Once acquired, DKD points are “lent” back to Dekado on the promise of a monthly ROI of up to 42%.
- invest $100 to $1000 and receive a monthly ROI for 249 days
- invest $1001 to $5000 and receive a monthly ROI plus bonus 0.11% daily ROI for 249 days
- invest $5001 to $10,000 and receive a monthly ROI plus bonus 0.21% daily ROI for 159 days
- invest $10,001 to $100,000 and receive a monthly ROI plus bonus 0.26% daily ROI for 114 days
Referral commissions are paid out via a unilevel compensation structure.
A unilevel compensation structure places an affiliate at the top of a unilevel team, with every personally recruited affiliate placed directly under them (level 1):
If any level 1 affiliates recruit new affiliates, they are placed on level 2 of the original affiliate’s unilevel team.
If any level 2 affiliates recruit new affiliates, they are placed on level 3 and so on and so forth down a theoretical infinite number of levels.

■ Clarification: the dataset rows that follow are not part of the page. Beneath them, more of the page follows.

Relaxed structures: Fm-3m Rb2SnCl6(110) on Pm-3m BaSnO3(110)

1 cell of Rb2SnCl6(110) on 3 of BaSnO3(110), with [1-10] along [1-11]; the film is strained by +0.8% and +0.8% in the plane and −0.1% along its normal. The learned potential PET-MAD placed the film on the substrate, for up to three pairs of terminations. DFT then relaxed up to 6 Å on each side of the interface, with the rest of the substrate held and the rest of the film rigid, and the same atoms of each slab alone.

The interface (21 Ba, 36 Cl, 63 O, 12 Rb and 27 Sn atoms), relaxed in r2SCAN+rVV10:
159
Lattice="4.1233 5.8312 0 -8.2465 5.8312 0 0 0 56" pbc="T T F"
O -6.184 4.471 7.011
O -2.061 4.47 7.011
O 2.063 4.471 7.011
Ba -4.122 5.684 8.02
Ba 0.001 5.684 8.02
Ba -4.122 11.515 8.02
O 0.001 2.621 8.164
O -4.122 8.452 8.164
O 0.001 8.452 8.164
Sn -2.06 2.974 8.261
Sn 2.063 2.974 8.261
Sn -2.06 8.805 8.261
O -6.185 7.136 9.459
O -2.061 7.136 9.459
O 2.062 7.136 9.459
O -2.065 4.23 9.832
O 2.058 4.23 9.832
O -2.065 10.061 9.832
O -0.001 0.017 11.091
Ba -0.002 2.889 11.141
Sn -6.185 5.826 11.095
O -4.124 5.848 11.091
Sn -2.062 5.826 11.095
O -0.001 5.848 11.091
Sn 2.061 5.826 11.095
Ba -4.126 8.72 11.141
Ba -0.003 8.72 11.141
O -2.062 1.458 12.564
O -6.185 4.373 12.564
O -2.062 4.373 12.564
O 2.062 4.373 12.564
O -6.185 7.289 12.564
O -2.062 7.289 12.564
Ba 0 0 14.021
O -4.123 2.916 14.021
Sn -2.062 2.916 14.021
O 0 2.916 14.021
Sn 2.062 2.916 14.021
Ba -4.123 5.831 14.021
Ba 0 5.831 14.021
O -4.123 8.747 14.021
Sn -2.062 8.747 14.021
O -2.062 1.458 15.479
O -6.185 4.373 15.479
O -2.062 4.373 15.479
O 2.062 4.373 15.479
O -6.185 7.289 15.479
O -2.062 7.289 15.479
O 0 0 16.937
Ba -4.123 2.916 16.937
Ba 0 2.916 16.937
Sn -6.185 5.831 16.937
O -4.123 5.831 16.937
Sn -2.062 5.831 16.937
O 0 5.831 16.937
Sn 2.062 5.831 16.937
Ba -4.123 8.747 16.937
O -2.062 1.458 18.395
O -6.185 4.373 18.395
O -2.062 4.373 18.395
O 2.062 4.373 18.395
O -6.185 7.289 18.395
O -2.062 7.289 18.395
Ba 0 0 19.853
O -4.123 2.916 19.853
Sn -2.062 2.916 19.853
O 0 2.916 19.853
Sn 2.062 2.916 19.853
Ba -4.123 5.831 19.853
Ba 0 5.831 19.853
O -4.123 8.747 19.853
Sn -2.062 8.747 19.853
O -2.062 1.458 21.31
O -6.185 4.373 21.31
O -2.062 4.373 21.31
O 2.062 4.373 21.31
O -6.185 7.289 21.31
O -2.062 7.289 21.31
O -4.118 5.85 22.743
Ba 0.012 8.734 22.736
Ba 0.01 2.892 22.764
Sn -6.179 5.833 22.761
Sn -2.069 5.828 22.765
Sn 2.065 5.829 22.79
O -0.002 5.866 22.788
Ba -4.14 8.73 22.765
O -4.125 11.644 22.768
O -2.078 4.28 24.072
O -2.006 10.121 24.086
O 2.044 4.345 24.208
O -6.191 7.201 24.301
O -2.126 7.158 24.399
O 2.118 7.176 24.369
O 0.015 2.817 25.547
Sn -2.049 2.956 25.62
O 0.017 8.476 25.586
O -4.153 8.709 25.56
Sn -2.057 8.79 25.613
Sn 2.047 2.938 25.681
Ba -0.065 5.74 25.726
Ba -4.039 11.533 25.732
Ba -4.143 5.672 25.756
O -2.12 4.418 26.902
O -1.998 10.144 26.97
O 1.887 4.482 27.083
Cl -6.049 7.231 27.58
Cl -1.266 1.267 28.101
Cl -0.266 6.303 28.942
Sn 1.82 4.929 29.024
Rb -2.736 3.704 29.458
Cl -4.42 9.456 29.5
Rb -6.825 6.112 30.187
Cl 0.502 3.361 30.365
Cl 2.346 6.096 31.212
Cl -3.583 6.302 31.416
Cl -1.371 9.212 31.464
Rb -4.568 9.233 33.037
Cl -2.43 3.44 33.069
Rb -0.364 6.262 33.073
Sn -4.447 4.805 33.167
Cl -6.471 6.215 33.317
Cl -3.43 6.212 34.866
Cl -1.306 9.213 34.866
Cl 0.753 3.383 34.955
Cl 2.757 6.209 34.955
Rb -2.366 3.339 36.68
Sn 1.755 4.796 36.68
Cl -0.239 6.219 36.679
Rb -6.496 6.258 36.681
Cl -4.495 9.207 36.68
Cl 0.755 3.381 38.404
Cl 2.755 6.212 38.404
Cl -3.428 6.209 38.494
Cl -1.308 9.214 38.494
Cl -2.434 3.376 40.219
Sn -4.43 4.796 40.218
Cl -6.424 6.219 40.218
Rb -0.311 6.258 40.22
Rb -4.427 9.17 40.219
Cl -3.43 6.212 41.943
Cl -1.306 9.213 41.943
Cl 0.753 3.383 42.032
Cl 2.757 6.209 42.032
Cl -0.241 6.213 43.735
Cl -4.496 9.212 43.732
Rb -2.379 3.346 43.754
Sn 1.755 4.796 43.752
Rb -6.482 6.25 43.751
Cl 0.768 3.4 45.506
Cl -3.445 6.179 45.525
Cl 2.745 6.191 45.505
Cl -1.289 9.241 45.529
Rb -0.474 6.378 47.132
Rb -4.263 9.05 47.121
Cl -2.434 3.379 47.259
Sn -4.431 4.796 47.335
Cl -6.428 6.214 47.252
Cl -3.399 6.256 48.959
Cl -1.34 9.172 48.963

The strained slab of Fm-3m Rb2SnCl6(110) alone (36 Cl, 12 Rb and 6 Sn atoms), relaxed in r2SCAN+rVV10:
54
Lattice="4.1233 5.8312 0 -8.2465 5.8312 0 0 0 34.56" pbc="T T F"
Cl 0.72 3.337 6.767
Cl 2.783 6.253 6.767
Sn 1.755 4.792 8.394
Cl -0.241 6.208 8.475
Cl -4.494 9.205 8.47
Rb -2.2 3.216 8.607
Rb -6.661 6.373 8.597
Cl 0.773 3.405 10.201
Cl -3.44 6.189 10.222
Cl 2.739 6.176 10.203
Cl -1.294 9.227 10.221
Cl -2.431 3.377 11.997
Sn -4.429 4.793 11.976
Cl -6.427 6.208 11.994
Rb -0.297 6.247 11.977
Rb -4.44 9.174 11.975
Cl -3.43 6.208 13.696
Cl -1.306 9.209 13.696
Cl 0.753 3.38 13.785
Cl 2.757 6.206 13.786
Rb -2.365 3.335 15.511
Sn 1.755 4.793 15.51
Cl -0.239 6.216 15.51
Rb -6.496 6.254 15.511
Cl -4.495 9.204 15.511
Cl 0.756 3.378 17.235
Cl 2.755 6.208 17.234
Cl -3.428 6.206 17.324
Cl -1.308 9.211 17.324
Cl -2.434 3.373 19.049
Sn -4.43 4.793 19.049
Cl -6.424 6.216 19.048
Rb -0.311 6.254 19.05
Rb -4.427 9.166 19.049
Cl -3.43 6.208 20.773
Cl -1.306 9.209 20.773
Cl 0.753 3.38 20.862
Cl 2.757 6.206 20.863
Rb -2.379 3.343 22.584
Sn 1.755 4.793 22.582
Rb -6.482 6.247 22.581
Cl -0.241 6.21 22.565
Cl -4.495 9.208 22.562
Cl 0.769 3.396 24.337
Cl 2.746 6.188 24.336
Cl -3.445 6.175 24.355
Cl -1.289 9.238 24.36
Rb -0.474 6.374 25.962
Rb -4.263 9.047 25.951
Cl -2.434 3.376 26.089
Cl -6.428 6.211 26.082
Sn -4.431 4.793 26.165
Cl -3.399 6.253 27.789
Cl -1.34 9.169 27.793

Using the above unilevel compensation structure, Dekado pay referral commissions on funds invested down ten levels of recruitment:
- level 1 (personally recruited affiliates) – 7%
- level 2 – 3%
- levels 3 and 4 – 1%
- levels 5 to 10 – 0.5%
Note that Dekado charge a 0.0007 BTC fee on all affiliate commission withdrawals.
Joining Dekado
Dekado affiliate membership is free, however free affiliates can only earn referral commissions.
Full participation in the Dekado MLM opportunity requires a minimum $100 investment in DKD points.
Conclusion
Dekadocoin as a cryptocurrency doesn’t bring anything new to the table. DKD points exist solely to be traded via an internal exchange, which the anonymous Dekado owners operate.
Dekado claim to generate external ROI revenue through us of “price buoyancy software”, or in other words a trading bot.
Through their price buoyancy software bot, Dekado claim they can “guarantee the percentage of returns on your investment”.
No evidence of the price buoyancy software existing or trade revenue used to pay affiliates a ROI is provided.
The only verifiable source of revenue entering Dekado is newly invested funds. Using newly invested funds to pay existing affiliates a ROI makes Dekado a Ponzi scheme.
Lending ICO Ponzis like Dekado play out as follows:
Admins (who are typically anonymous) offload worthless pre-generated points in exchange for real money. In this case it’s DKD points.
The admins then use some of this money to pay promised ROIs for as long as new affiliates sign up.
Once affiliate recruitment dries up so does the ROI reserve.
When a predetermined threshold is reached, the anonymous Dekado admins pull a runner with what’s left.
Early Dekado investors make a bit of money (mostly via recruitment of new investors). But same as any other Ponzi scheme, the reality of such scams is that the majority of participants eventually lose money.